Economic policy: The central bank keeps interest rates on hold

In its most recent monetary policy statement, which was released on March 26th, the State Bank of Pakistan (SBP, the central bank) announced that the benchmark interest rate, the discount rate, would remain unchanged, at 14%. The governor of the SBP, Shahid Kardar, argued that keeping rates on hold would strike the right balance between taming inflation and boosting GDP growth given that immediate threats to the macroeconomic environment have subsided. However, the SBP said that the stabilisation of the macroeconomic environment could be assumed only for the next two months, and noted specifically that "there is little room for complacency as the risks to the economy may increase if meaningful economic reforms are not initiated to address the structural weaknesses".

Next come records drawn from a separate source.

Th2Ga2Fe9GeB (No. 164) by ML-DFT (r2SCAN) -> formation energy with SOC -0.17 eV per atom
LaZnBi2 (No. 129) by ML-r2SCAN+rVV10 -> formation energy with SOC -0.59 eV per atom
NaBiSe2 (No. 166) by ML-r2SCAN+rVV10 -> formation energy with SOC -0.80 eV per atom
TiTaCr2 (No. 123) by ML-DFT (r2SCAN) -> formation energy with SOC 0.06 eV per atom
Lu4Rh7Ge6 (No. 229) by ML-DFT (r2SCAN) -> formation energy with SOC -1.00 eV per atom
Sr3Pa2PuP6 (No. 12) by ML-r2SCAN+rVV10 -> formation energy with SOC -1.45 eV per atom
Sr6DyTaSn2O14 (Cc) by ML-DFT (r2SCAN) -> formation energy with SOC -2.98 eV per atom
La2PtPd3As4 (No. 115) by ML-DFT (r2SCAN) -> formation energy with SOC -1.00 eV per atom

# Learned estimates of DFT results for possibly hypothetical materials (not first-principles results)

With ML-r2SCAN+rVV10, we obtain for CoIr₂Pt (P4mm) a bulk modulus B_0 of 303 GPa.

With ML-DFT-r2SCAN, we obtain for YSc2Au3 (P4/mmm) an ω_p of 5.17 eV.

Calculations on amorphous Ir45Si28Zr27 oxide with ML-r2SCAN with HSE06's shift (remark: a learned potential made the glass; this method failed a lab check) yield an estimated E_g (Tauc) of 4.13 eV.

With ML-DFT-HSE06, we obtain for Sn₁₅IrMn₁₆ (R3m) an estimated band gap of 0.00 eV.

With ML-DFT-r2SCAN, we obtain for the (0001) surface of Bi (P63/mmc) a surface formation energy of 0.17 J m-2.

Calculations on Li₂PbHf₃N₄ (R3̄m) with ML-DFT-r2SCAN yield an estimated band gap of 0.00 eV.

Calculations on PtI₂(100) surface (P2₁/c) (from the bulk band edges) with ML-r2SCAN+rVV10 yield an ionisation energy of 5.62 eV.

With ML-r2SCAN+rVV10, we obtain for CdAgSeCl (R-3m) an effective mass of electrons of 0.212 mₑ.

{"formula": "Ta₂RbN₃", "sg": "Pmma", "case": "interchange of one Rb atom and one Ta atom, charge: 0", "xc": "ML-r2SCAN meta-GGA", "formation energy of a pair of neighbouring anti-site defects [eV]": 6.11}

Estimates, from a fitted model

Columns: ML-estimated room-temperature thermal conductivity [W/(m K)]; ML-estimated Debye temperature θ_D [kelvin]; ML-estimated linear expansion coefficient [10⁻⁶/K]; ML-estimated bulk modulus B [gigapascals]
Mg3Si2Te6 is 1.94 190 14.5 31.1
ZnSiP0.92As1.08 is 11.2 390 6.1 85
La1 O1 Se1 V1 is 3.19 270 12.6 80
Li2HfMoO6 is 2.87 470 14.4 111
Hf1 Mg1 is 28.8 260 12.8 66
Yb0.02MgSi0.98Sn0.02N2O0.03 is 16.6 850 4.3 179
Li1 Mg1 Zn1 is 70 360 29.6 39.3
GeMgAs2 [I-42d] is 8.3 300 5.2 63
Hg0.9SZn0.1 is 0.76 160 7.9 54
Dy1 In1 O3 is 9.1 410 7.9 165
tetragonal MgHg0.4Cd1.6ZnTe4 [No. 82] is 1.14 180 6.2 40.9
Cs4 I2 O1 is 0.474 98 33.6 12.2
monoclinic In1 O4 Sb1 [No. 12] is 23.1 460 4.5 180
orthorhombic Rb1 Te1 Tl1 [No. 62] is 0.54 120 28.7 16.0
Sr1 Te3 Ti1 is 0.51 170 20.4 35.5
Sb0.3Bi0.7SI is 0.67 140 22.5 23.0
EuMn4As12 is 2.29 320 14.1 76
Na1 O7 Ta1 Te2 is 1.45 300 14.4 46.8
Sr3Dy4O9 is 1.97 380 9.3 117
CuCr0.5Sn1.5S4 is 1.08 280 11.2 65
Cl2 H1 K1 is 1.74 230 38.9 15.1
Na1 O8 Sm1 W2 is 2.54 320 10.6 106
cubic Cd0.26Mn0.74Te [No. 216] is 2.18 150 4.0 37.4
La1.5Dy0.5Sn2O7 is 2.67 480 8.4 187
| Compound | Symmetry | Functional | Result |
|---|---|---|---|
| D03 Co$_3$Fe | - | ML-DFT (r2SCAN) | direction-averaged coefficient of linear thermal expansion (CLTE) at 300 K 9.1 ×10⁻⁶ K⁻¹ |
| dinickel phosphide (Ni$_2$P) | I4/mcm, no. 140 | ML-DFT (r2SCAN) | direction-averaged coefficient of linear thermal expansion (CLTE) at 300 K 13.2 ×10⁻⁶ K⁻¹ |
| BeFe$_4$Ir$_2$Ni$_{11}$ | Pnma, no. 62 | ML-r2SCAN, quasi-harmonic to first order | mean linear thermal expansion coefficient at 300 K from r2SCAN 10.1 ×10⁻⁶ K⁻¹ |
| Mg$_3$O$_4$Zn | I$\bar{4}$3m, no. 217 | ML-DFT (r2SCAN) | direction-averaged coefficient of linear thermal expansion (CLTE) at 300 K 11.0 ×10⁻⁶ K⁻¹ |
| Ni$_9$P$_2$Sn | P$\bar{3}$m1, no. 164 | ML-DFT (r2SCAN) | direction-averaged coefficient of linear thermal expansion (CLTE) at 300 K 12.7 ×10⁻⁶ K⁻¹ |
| distrontium magnesium disilicate (Sr$_2$MgSi$_2$O$_7$) | P$\bar{4}$2$_1$m, no. 113 | ML-r2SCAN, quasi-harmonic to first order | mean linear thermal expansion coefficient at 300 K from r2SCAN 9.0 ×10⁻⁶ K⁻¹ |
| Nb3ZnB8 | P6/mmm | ML-r2SCAN, quasi-harmonic to first order | mean linear thermal expansion coefficient at 300 K from r2SCAN 7.4 ×10⁻⁶ K⁻¹ |
| Nb4N | Cmce | ML-DFT (r2SCAN) | direction-averaged coefficient of linear thermal expansion (CLTE) at 300 K 5.6 ×10⁻⁶ K⁻¹ |
| V$_3$W$_5$ | Im$\bar{3}$m, no. 229 | ML-r2SCAN, quasi-harmonic to first order | mean linear thermal expansion coefficient at 300 K from r2SCAN 5.4 ×10⁻⁶ K⁻¹ |
| Ir$_4$Nb$_4$Si$_7$ | I4/mmm, no. 139 | ML-r2SCAN, quasi-harmonic to first order | mean linear thermal expansion coefficient at 300 K from r2SCAN 7.0 ×10⁻⁶ K⁻¹ |
| Ra2UZrO6 | Fm-3m | ML-r2SCAN+U | direction-averaged coefficient of linear thermal expansion (CLTE) at 300 K 7.6 ×10⁻⁶ K⁻¹ |
| LaPdSb$_2$ | P4/nmm, no. 129 | ML-r2SCAN, quasi-harmonic to first order | mean linear thermal expansion coefficient at 300 K from r2SCAN 15.0 ×10⁻⁶ K⁻¹ |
B3 Ba1 F2 N3 (space group No. 150) was studied in ML-r2SCAN and r2SCAN+rVV10, where its static dielectric constant equals 6.9. Ag1 In1 Se1 Te6 Zn5 (space group No. 2) was studied in ML-r2SCAN, where its static dielectric constant equals 11.1. Within ML-r2SCAN and r2SCAN+rVV10, Cu1 Mg1 Sc1 Te4 Tl2 (space group No. 160) is found to have a static dielectric constant of 26.0. Within ML-r2SCAN, Bi2 In1 O6 Sc1 (space group No. 146) is found to have a static dielectric constant of 34.4. In3 N5 Sc1 Y1 (space group No. 1) was studied in ML-r2SCANh, where its static dielectric constant equals 14.7. Cr7 O12 Rb3 (space group No. 12) was studied in ML-r2SCAN, with HSE06's ε∞, where its static dielectric constant equals 9.4. In6 O2 S3 Te4 (space group No. 1) was studied in ML-r2SCAN+rVV10, where its static dielectric constant equals 12.9. Within ML-r2SCAN, Na2 O6 Se1 W1 (space group No. 198) is found to have a static dielectric constant of 8.6.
Machine-learning estimates for materials that may not exist (not first-principles results):

ML-r2SCAN meta-GGA run on Ba5Ga2Sb in No. 139 finished: modulus of elasticity in shear = 13 GPa
an ML model of a dielectric-dependent hybrid with spin–orbit coupling run on PbSnxTi1−xO3 (x = 0.5)/BaxPb1−xTiO3 (x = 0.5), pseudomorphic on AgNbO3(001) (remark: this method failed a lab check) finished: valence band offset of PbSn0.5Ti0.5O3 with respect to Ba0.5Pb0.5TiO3 = -0.1 eV
ML-r2SCAN meta-GGA run on La2B3HS7 in No. 2, evaluated at temperature T = 300 K finished: monoisotopic lattice thermal conductivity = 1.9 W/mK
ML-r2SCAN+rVV10 run on MgTe(10-10) [P63mc] grown on CaPdF6(01-12) [R-3] (remark: this method failed a lab check) finished: work of separation = 2.3 J m⁻²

# Approximate values from a learned model

Calculations on cubic Zr4C3O (space group Pm-3m, #221) with ML-PBEsol yield a bulk modulus of 236 GPa.
With ML-r2SCAN+U, we obtain for cubic Ni4Cu3TaO12 (space group Im-3, #204) a bulk modulus of 223 GPa.
With ML-r²SCAN, we obtain for tetragonal Ca3BaOTe3 (space group P4/nmm, #129) a bulk modulus of 40.0 GPa.
With ML-r2SCAN+rVV10, we obtain for orthorhombic Bi2Pb3In2 (space group Pnnm, #58) a bulk modulus of 38.5 GPa.
With ML-r²SCAN, we obtain for monoclinic GaMn3Mg2 (space group C2, #5) a bulk modulus of 61 GPa.
Calculations on cubic Pd2NbGe3 (space group Im-3m, #229) with ML-r²SCAN yield a bulk modulus of 146 GPa.
With ML-r²SCAN, we obtain for trigonal Sr2BaAs2 (space group P-3m1, #164) a bulk modulus of 33.0 GPa.
Calculations on monoclinic OsSb2O7 (space group Pc, #7) with ML-r²SCAN yield a bulk modulus of 169 GPa.
With ML-r²SCAN, we obtain for tetragonal PbSnFe2O2 (space group P4mm, #99) a bulk modulus of 62 GPa.
With ML-r²SCAN, we obtain for MgZnGa12Rh2 (space group P21/m) a bulk modulus of 82 GPa.
Calculations on rhombohedral K3WP6O24 (space group R3, #146) with ML-r2SCAN+U yield a bulk modulus of 25.4 GPa.
With ML-r2SCAN+rVV10, we obtain for tetragonal AlLa5Te4 (space group I4/m, #87) a bulk modulus of 56 GPa.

| Compound | Symmetry | Theory | Valence-band spin-splitting coefficient α [eV Å] |
|---|---|---|---|
| monoclinic BaScBS4 | P2_1/m, #11 | ML-r2SCAN with spin–orbit coupling | 0.0000 |
| trigonal Li12La3NdP8 | P-3m1, #164 | ML-r2SCAN with spin–orbit coupling | 0.0000 |
| Nb4Al3Tl3Cr6O35 | P-1 | ML-r2SCAN with spin–orbit coupling | 0.0000 |
| C6H8AgBF4Hf4 | P-1 | ML-r2SCAN with spin–orbit coupling | 0.0000 |
| tetragonal In4Ga3Ag8BSe16 | I-4, #82 | ML-r2SCAN with spin–orbit coupling | 0.3184 |
| hexagonal LaMg3Bi3 | P6_3/m, #176 | ML-r2SCAN with spin–orbit coupling | 0.0000 |
| MgSn2O3 | Pnma | ML-r2SCAN with spin–orbit coupling | 0.0000 |
| orthorhombic Pb2ZrF8 | Pnma, #62 | ML-r2SCAN with spin–orbit coupling | 0.0000 |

{"formula": "a-Hf0.79Ta0.16Al0.05O2.055", "xc": "ML-r2SCAN+rVV10", "remark": "a learned potential made the glass", "Young's modulus [GPa]": 143}
{"formula": "a-Ti0.6Sc0.4O1.8", "xc": "ML-r2SCAN+rVV10", "remark": "a learned potential made the glass", "Young's modulus [GPa]": 130}
{"formula": "a-Ge20S19Se61", "xc": "ML-r2SCAN+rVV10", "remark": "a learned potential made the glass", "Young's modulus [GPa]": 12}
{"formula": "Al18Fe82 metallic glass", "xc": "ML-r2SCAN", "remark": "a learned potential made the glass; the modulus is about 15% above a fully relaxed glass's", "Young's modulus [GPa]": 142}
{"formula": "a-Ag21Ge38Te41", "xc": "ML-r2SCAN+rVV10", "remark": "a learned potential made the glass", "Young's modulus [GPa]": 38}
{"formula": "a-Ge24P21S31Sb24", "xc": "ML-r2SCAN+rVV10", "remark": "a learned potential made the glass", "Young's modulus [GPa]": 33}
{"formula": "amorphous Zr82Ti18 oxide", "xc": "ML-r2SCAN+rVV10", "remark": "a learned potential made the glass", "Young's modulus [GPa]": 139}
{"formula": "a-N0.43C0.33Si0.13B0.11 (2.898 g/cc)", "xc": "ML-r2SCAN+rVV10", "remark": "a learned potential made the glass", "Young's modulus [GPa]": 314}
{"formula": "amorphous Mo54Zn18Bi16Si12 oxide", "xc": "ML-r2SCAN+rVV10", "remark": "a learned potential made the glass", "Young's modulus [GPa]": 47}
{"formula": "a-Ge14In23Si63", "xc": "ML-r2SCAN+rVV10", "remark": "a learned potential made the glass", "Young's modulus [GPa]": 83}
{"formula": "a-Hf0.82Si0.13Al0.05O1.975", "xc": "ML-r2SCAN+rVV10", "remark": "a learned potential made the glass", "Young's modulus [GPa]": 139}
{"formula": "a-Al0.54Si0.33La0.13O1.665", "xc": "ML-r2SCAN+rVV10", "remark": "a learned potential made the glass", "Young's modulus [GPa]": 99}
{"formula": "a-Hf0.57Zn0.23Mg0.2O1.57", "xc": "ML-r2SCAN+rVV10", "remark": "a learned potential made the glass", "Young's modulus [GPa]": 134}
{"formula": "amorphous Sb10As12Hf78", "xc": "ML-r2SCAN+rVV10", "remark": "a learned potential made the glass", "Young's modulus [GPa]": 109}
{"formula": "a-Y0.57Sr0.43O1.285", "xc": "ML-r2SCAN+rVV10", "remark": "a learned potential made the glass", "Young's modulus [GPa]": 76}
{"formula": "a-Hf0.7Zr0.18Si0.12O2", "xc": "ML-r2SCAN+rVV10", "remark": "a learned potential made the glass", "Young's modulus [GPa]": 138}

Surrogate-model predictions for materials that may not exist (not calculations)

- hexagonal Co (0001)/rhombohedral TlErS2 (0001): ML-r²SCAN+rVV10 (remark: this method failed a lab check) work of separation 0.68 J/m^2
- glassy Se0.43As0.35Te0.17Ga0.05: ML-r²SCAN+D3 (remark: a learned potential made the glass) ΔE_f -0.05 eV per atom
- VNiP2 in Pnma: ML-r²SCAN modulus of rigidity (G) 110 GPa
- Si0.90625Sn0.09375/Si0.25Ge0.75 on Si0.6875Ge0.3125(001): ML-HSE06 + spin-orbit coupling (remark: this method failed a lab check) valence band offset (first layer relative to the second layer) -0.40 eV
- RbAg2VO4 in I-42m: ML-HSE static ε_r 8.7
- AgCdF3 in Pnma, interstitial F, in the growth that favours it most: ML-r²SCAN with HSE06 band edges (remark: further charges may be stable) defect formation energy E^f for a mid-gap Fermi level 0.53 eV
- K3Pr2(BO3)3 in P21/c, (100) surface: ML-r²SCAN (remark: 4f levels left out) valence band maximum below the vacuum level 4.19 eV
- 1L-BiOI supported on Ir (110): ML-r²SCAN+rVV10 unrelaxed work of separation W_sep 0.97 J/m^2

ML estimates for materials that may not exist

Ca2Al2S5 (P-3m1)
functional: ML-r²SCAN
electronic part of the relative permittivity at the r²SCAN level: 4.44

Mg3CrN4 (P-43m)
functional: ML-r²SCAN
electronic part of the relative permittivity at the r²SCAN level: 5.64

ZnZrSe2S (P-3m1)
functional: ML-r²SCAN
electronic part of the relative permittivity at the r²SCAN level: 8.8

HoSI (#59)
functional: ML-HSE06
clamped-ion dielectric permittivity ε(∞): 4.45

ordered Ge₀.₇₅Si₀.₂₅S₂ (#111)
functional: ML-r²SCAN
electronic part of the relative permittivity at the r²SCAN level: 5.53

MgZn3Se4 (I-42m)
functional: ML-r2SCAN and r2SCAN+rVV10
clamped-ion dielectric permittivity ε(∞): 5.75

CuH₁₀C₁₀Cr₂O₂I (#5)
functional: ML-r2SCAN and r2SCAN+rVV10
clamped-ion dielectric permittivity ε(∞): 3.64

calcium hafnium niobium oxide (CaHf₂Nb₂O₁₀) (#225)
functional: ML-HSE06, on the structure from r2SCAN+U
clamped-ion dielectric permittivity ε(∞): 4.70

Sr₂H₃B₅O₁₁ (#19)
functional: ML-r²SCAN
clamped-ion dielectric permittivity ε(∞): 2.64

Hg₂XeF₆ (#64)
functional: ML-r²SCAN
clamped-ion dielectric permittivity ε(∞): 3.32

Mg₃Si₆Te₃O₂₀ (#19)
functional: ML-HSE06
clamped-ion dielectric permittivity ε(∞): 2.92

CoFeS2 (P-4m2)
functional: ML-HSE06
clamped-ion dielectric permittivity ε(∞): 8.3

lutetium silver sulfide (LuAgS₂) (#141)
functional: ML-HSE06
clamped-ion dielectric permittivity ε(∞): 6.77

Sr2Zn(SeO3)2Cl2 (P1)
functional: ML-r2SCAN+U and HSE06
clamped-ion dielectric permittivity ε(∞): 3.07

BiAgC₂Se₆ (#148)
functional: ML-r²SCAN
electronic part of the relative permittivity at the r²SCAN level: 8.7

Cd₄HfSe₃S₃ (#84)
functional: ML-r²SCAN
electronic part of the relative permittivity at the r²SCAN level: 5.98

In3AsSe6 (Cm)
functional: ML-r²SCAN
electronic part of the relative permittivity at the r²SCAN level: 9.9

cadmium aluminum titanium nitride (CdAl₂TiN₄) (#7)
functional: ML-r²SCAN
electronic part of the relative permittivity at the r²SCAN level: 5.77

lanthanum aluminum telluride (LaAl₃Te₆) (#15)
functional: ML-r²SCAN
clamped-ion dielectric permittivity ε(∞): 7.32

Ca₅Sn₁₀GeP₁₄Pd₆ (#217)
functional: ML-r²SCAN
clamped-ion dielectric permittivity ε(∞): 20.6

magnesium cadmium zinc telluride (Mg₂CdZnTe₄) (#82)
functional: ML-r²SCAN
electronic part of the relative permittivity at the r²SCAN level: 6.11

Tl₂SiSe₃ (#2)
functional: ML-r²SCAN
clamped-ion dielectric permittivity ε(∞): 7.32

YO₂H₂F (#11)
functional: ML-r2SCAN and r2SCAN+rVV10
clamped-ion dielectric permittivity ε(∞): 2.90

HoOI (Pmmn)
functional: ML-r2SCAN and r2SCAN+rVV10
clamped-ion dielectric permittivity ε(∞): 4.00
triclinic CaSbAsF$_{12}$ (P-1, No. 2)
functional: ML-r²SCAN+SOC
valence-band spin-splitting energy: 0.00 meV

A fitted model's guesses for materials that may not exist (not calculations).

With ML-r²SCAN, we obtain for P/Se site exchange in monoclinic Sr2P2Se6 [#7] (charge: 0) a formation energy of a pair of neighbouring anti-site defects of 3.66 eV.
Calculations on monoclinic Th3Y2N6 [#14] with ML-HSE06 yield an estimated bandgap of 1.96 eV.
With ML-r²SCAN, we obtain for the ZnO(000-1)/PdBi2 interface an energy per unit interface area of 1.07 J/m^2.
With ML-r²SCAN, we obtain for a single zinc impurity atom in bcc elemental gallium [#229] an enthalpy of solution from the pure element of 0.16 eV.
Calculations on amorphous 40Y2O3–34Nb2O5–26B2O3 (mol%) with ML-r2SCAN+rVV10 (remark: a learned potential made the glass) yield an E_form of -3.21 eV atom⁻¹.
With ML-r²SCAN, we obtain for Rb3V5O14 [P31m] (remark: without LO-TO splitting) a highest phonon wavenumber at q = 0 (without LO–TO splitting) of 1030 cm⁻¹.
Calculations on the ZrO2–InGaP2 interface with ML-r2SCAN with hybrid band edges (remark: a learned potential made the glass; this method failed a lab check) yield an electron injection barrier of 1.41 eV.
Calculations on InxAl1−xN (x = 0.375)/CdxZn1−xO (x = 0.1875), pseudomorphic on ZnO(0001) with ML-HSE06 + spin-orbit coupling (remark: this method failed a lab check) yield a CBO (Cd0.1875Zn0.8125O − In0.375Al0.625N) of -0.47 eV.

# Output of a DFT surrogate for materials that may not exist (not first-principles results)

solid solution of barium in aluminum at a temperature of 800 K by ML-r²SCAN => free energy of segregation to grain boundaries -2.21 eV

In7AlP8 (F-43m), neutral In vacancy, under indium-rich conditions by ML-r²SCAN => E_form 4.6 eV
Al0.1875Ga0.8125N/In0.1875Al0.8125N on AlN(0001) by ML-HSE06 + spin-orbit coupling (remark: this method failed a lab check) => ΔEc (In0.1875Al0.8125N relative to Al0.1875Ga0.8125N) 0.0 eV
Li2FeSiTeS3 (Pmc21) by ML-r²SCAN => effective mass (holes) 8 m₀
TaRuSb(100) grown on ZnGa2O4(100) by ML-r²SCAN+rVV10 with HSE06 band edges => ΔEv (TaRuSb relative to ZnGa2O4) 3.3 eV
Approximate values from a learned model for real and hypothetical materials (not simulated directly):

- InAlNF3 (P1): ML-r2SCAN with spin–orbit coupling valence spin splitting coefficient α 0.073 eV Å
- CsSeO2F (P21/m): ML-r2SCAN with spin–orbit coupling valence spin splitting coefficient α 0.000 eV Å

{"compound": "GdSi contact to ZnTe(110)", "method": "ML-DFT-r2SCAN", "interfacial energy [J/m^2]": -0.27}
{"compound": "FeAl on Si(110), with segregated Ca", "method": "ML-DFT-r2SCAN", "interfacial energy [J/m^2]": 0.47}
{"compound": "HfB2 contact to AlSb(001)", "method": "ML-DFT-r2SCAN", "interfacial energy [J/m^2]": 2.22}
{"compound": "Y3Ge5 on c-BN(001)", "method": "ML-DFT-r2SCAN", "interfacial energy [J/m^2]": 3.16}
{"compound": "MgRh contact to Si(001), with Sr segregation", "method": "ML-DFT-r2SCAN", "interfacial energy [J/m^2]": -0.78}
{"compound": "IrSn contact to Ga2AsSb(110)", "method": "ML-DFT-r2SCAN", "interfacial energy [J/m^2]": 0.52}
{"compound": "NbIr on Ge(001)", "method": "ML-DFT-r2SCAN", "interfacial energy [J/m^2]": 0.88}
{"compound": "Os on O-terminated diamond(110)", "method": "ML-DFT-r2SCAN", "interfacial energy [J/m^2]": 3.22}
{"compound": "PtAl2 contact to Ga2AsSb(110)", "method": "ML-DFT-r2SCAN", "interfacial energy [J/m^2]": 0.78}
{"compound": "La5Si3 on CdTe(110)", "method": "ML-DFT-r2SCAN", "interfacial energy [J/m^2]": -1.37}
{"compound": "Cr3Si contact to H-terminated diamond(001)", "method": "ML-DFT-r2SCAN", "interfacial energy [J/m^2]": 3.03}
{"compound": "Ti3Ga contact to 4H-SiC(000-1)", "method": "ML-DFT-r2SCAN", "interfacial energy [J/m^2]": 0.38}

Foremost among these structural weaknesses is the fiscal position. The SBP noted that government borrowing from the central bank had moderated, and expressed confidence that officials would keep to the borrowing limits agreed between them and the SBP. However, the SBP called for "implementation of a credible medium-term budgetary framework and renewed efforts to abide by the principles of the Fiscal Responsibility and Debt Limitation Act (2005)" to ensure than fiscal consolidation is sustainable. Year-on-year growth in public debt was 14.8% in 2010, and nearly one-half (45%) of total tax revenue is being used for interest payments on debt. Once public-sector salaries and pensions are added to the fiscal burden, this leaves little room for any public investment or development spending.